I read this
for the 2014 War Challenge with a
Twist at the reading challenge blog War Through the Generations
The Occupation: War
and Resistance in Iraq – Patrick Cockburn
This account of the Bush administration’s failure in the
occupation of Iraq makes for compelling reading though the effect on the
reader’s blood pressure can hardly be wholesome.

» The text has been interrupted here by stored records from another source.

Relaxed structures: CaNiSi3

Films of CaNiSi3 with (100) faces were cut to different thicknesses. Each has the bulk's composition, and bare surfaces. Indices refer to the conventional cell of the ordered crystal (I4mm). The in-plane lattice was held at the bulk's, and all atoms relaxed.

CaNiSi3 (I4mm), relaxed in PBEsol:
{"group": "I4mm", "cell": {"a": 4.047, "c": 9.604}, "sites": [["Ca", "2a", 0, 0, 0.9989], ["Ni", "2a", 0, 0, 0.643], ["Si", "2a", 0, 0, 0.4093], ["Si", "4b", 0, 0.5, 0.2515]]}

The (100) surface of CaNiSi3 (I4mm), 4.0 Å film, relaxed in r2SCAN:
10
Lattice="4.0596 0 0 0 9.6673 0 0 0 15.0235" pbc="T T F"
Si 0 2.373 6.4
Ca 2.03 4.826 6.4
Si 2.03 0.914 6.485
Si 0 7.242 6.57
Ni 2.03 8.288 6.632
Ni 0 3.454 8.392
Si 2.03 2.408 8.454
Si 0 5.748 8.538
Si 2.03 7.207 8.624
Ca 0 9.66 8.623

The (100) surface of CaNiSi3 (I4mm), 4.0 Å film, relaxed in PBEsol:
10
Lattice="4.0468 0 0 0 9.604 0 0 0 15.0235" pbc="T T F"
Si 0 2.359 6.387
Ca 2.023 4.805 6.428
Si 2.023 0.895 6.468
Si 0 7.2 6.574
Ni 2.023 8.23 6.642
Si 2.023 2.398 8.45
Ni 0 3.428 8.381
Ca 0 0.003 8.595
Si 0 5.697 8.555
Si 2.023 7.161 8.636

The (100) surface of CaNiSi3 (I4mm), 6.1 Å film, relaxed in r2SCAN:
15
Lattice="4.0596 0 0 0 9.6673 0 0 0 17.047" pbc="T T F"
Si 2.03 0.936 6.431
Si 0 2.382 6.452
Ca 2.03 4.816 6.5
Si 0 7.296 6.585
Ni 2.03 8.3 6.612
Ca 0 0.014 8.524
Si 2.03 2.327 8.524
Ni 0 3.418 8.524
Si 0 5.697 8.524
Si 2.03 7.182 8.524
Ni 2.03 8.3 10.436
Ca 2.03 4.816 10.547
Si 0 7.296 10.462
Si 2.03 0.936 10.616
Si 0 2.382 10.595

The (100) surface of CaNiSi3 (I4mm), 6.1 Å film, relaxed in PBEsol:
15
Lattice="4.0468 0 0 0 9.604 0 0 0 17.047" pbc="T T F"
Si 2.023 0.917 6.429
Si 0 2.371 6.455
Ca 2.023 4.785 6.529
Si 0 7.256 6.583
Ni 2.023 8.243 6.602
Ca 0 0.021 8.524
Si 2.023 2.308 8.524
Ni 0 3.392 8.524
Si 0 5.653 8.524
Si 2.023 7.145 8.524
Ni 2.023 8.243 10.445
Ca 2.023 4.785 10.518
Si 0 7.256 10.464
Si 2.023 0.917 10.618
Si 0 2.371 10.592

The (100) surface of CaNiSi3 (I4mm), 8.1 Å film, relaxed in r2SCAN:
20
Lattice="4.0596 0 0 0 9.6673 0 0 0 19.0705" pbc="T T F"
Si 2.03 0.93 6.41
Si 0 2.363 6.466
Ca 2.03 4.834 6.503
Si 0 7.264 6.618
Ni 2.03 8.321 6.627
Ca 0 0.01 8.539
Si 2.03 2.365 8.488
Ni 0 3.434 8.512
Si 0 5.711 8.534
Si 2.03 7.22 8.533
Si 2.03 0.877 10.537
Si 0 2.386 10.537
Ca 2.03 4.844 10.531
Si 0 7.198 10.582
Ni 2.03 8.268 10.559
Ni 0 3.487 12.443
Si 2.03 2.431 12.452
Ca 0 0.001 12.567
Si 2.03 7.197 12.605
Si 0 5.764 12.661

The (100) surface of CaNiSi3 (I4mm), 8.1 Å film, relaxed in PBEsol:
20
Lattice="4.0468 0 0 0 9.604 0 0 0 19.0705" pbc="T T F"
Si 2.023 0.914 6.417
Si 0 2.351 6.469
Ca 2.023 4.806 6.537
Si 0 7.224 6.614
Ni 2.023 8.263 6.624
Ca 0 0.016 8.544
Si 2.023 2.35 8.494
Ni 0 3.41 8.513
Si 0 5.666 8.537
Si 2.023 7.175 8.537
Si 2.023 0.864 10.534
Si 0 2.373 10.534
Ca 2.023 4.818 10.527
Si 0 7.152 10.577
Ni 2.023 8.212 10.557
Ni 0 3.461 12.446
Ca 0 0.004 12.534
Si 2.023 2.422 12.457
Si 2.023 7.153 12.602
Si 0 5.716 12.653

An old hand reporting on Central Asia and the Middle East
and deeply suspicious of the powers that be, Cockburn (said coe-burn) gets
behind the headlines to describe US ignorance and ham-handedness; the
weak, divided and silly Iraqi exiles and defectors; and the escalating
viciousness and violence of Baathist dead enders, Shia militias, and Sunni
insurgents. He describes how Iraqi society was destroyed by the Iran-Iraq war
but above all by sanctions imposed after the Kuwait disaster. Because of the economic blockade, millions of Iraqis
were impoverished, having lost jobs or never been employed. So there was revolutionary rage with which
they looted and destroyed government buildings
and museums.
What can one think about an occupation run by hacks and main-chancers
whose main qualification was hefty contributions to the Republican Party when
they turn in results like this:
There was something dysfunctional
about the occupation from the beginning. It could not carry out important
projects even when its own most crucial interests were involved. A friend of
mine called Ali, long in exile but a specialist in broadcasting, was hired to
help create a pro-American satellite television station. This was very
important for the CPA, which complained continually that the al-Jezeera
satellite channel was biased against it. Ali rapidly found that his task was
made more difficult because the well-connected American company which had won
the contract to establish the television station had never done so before.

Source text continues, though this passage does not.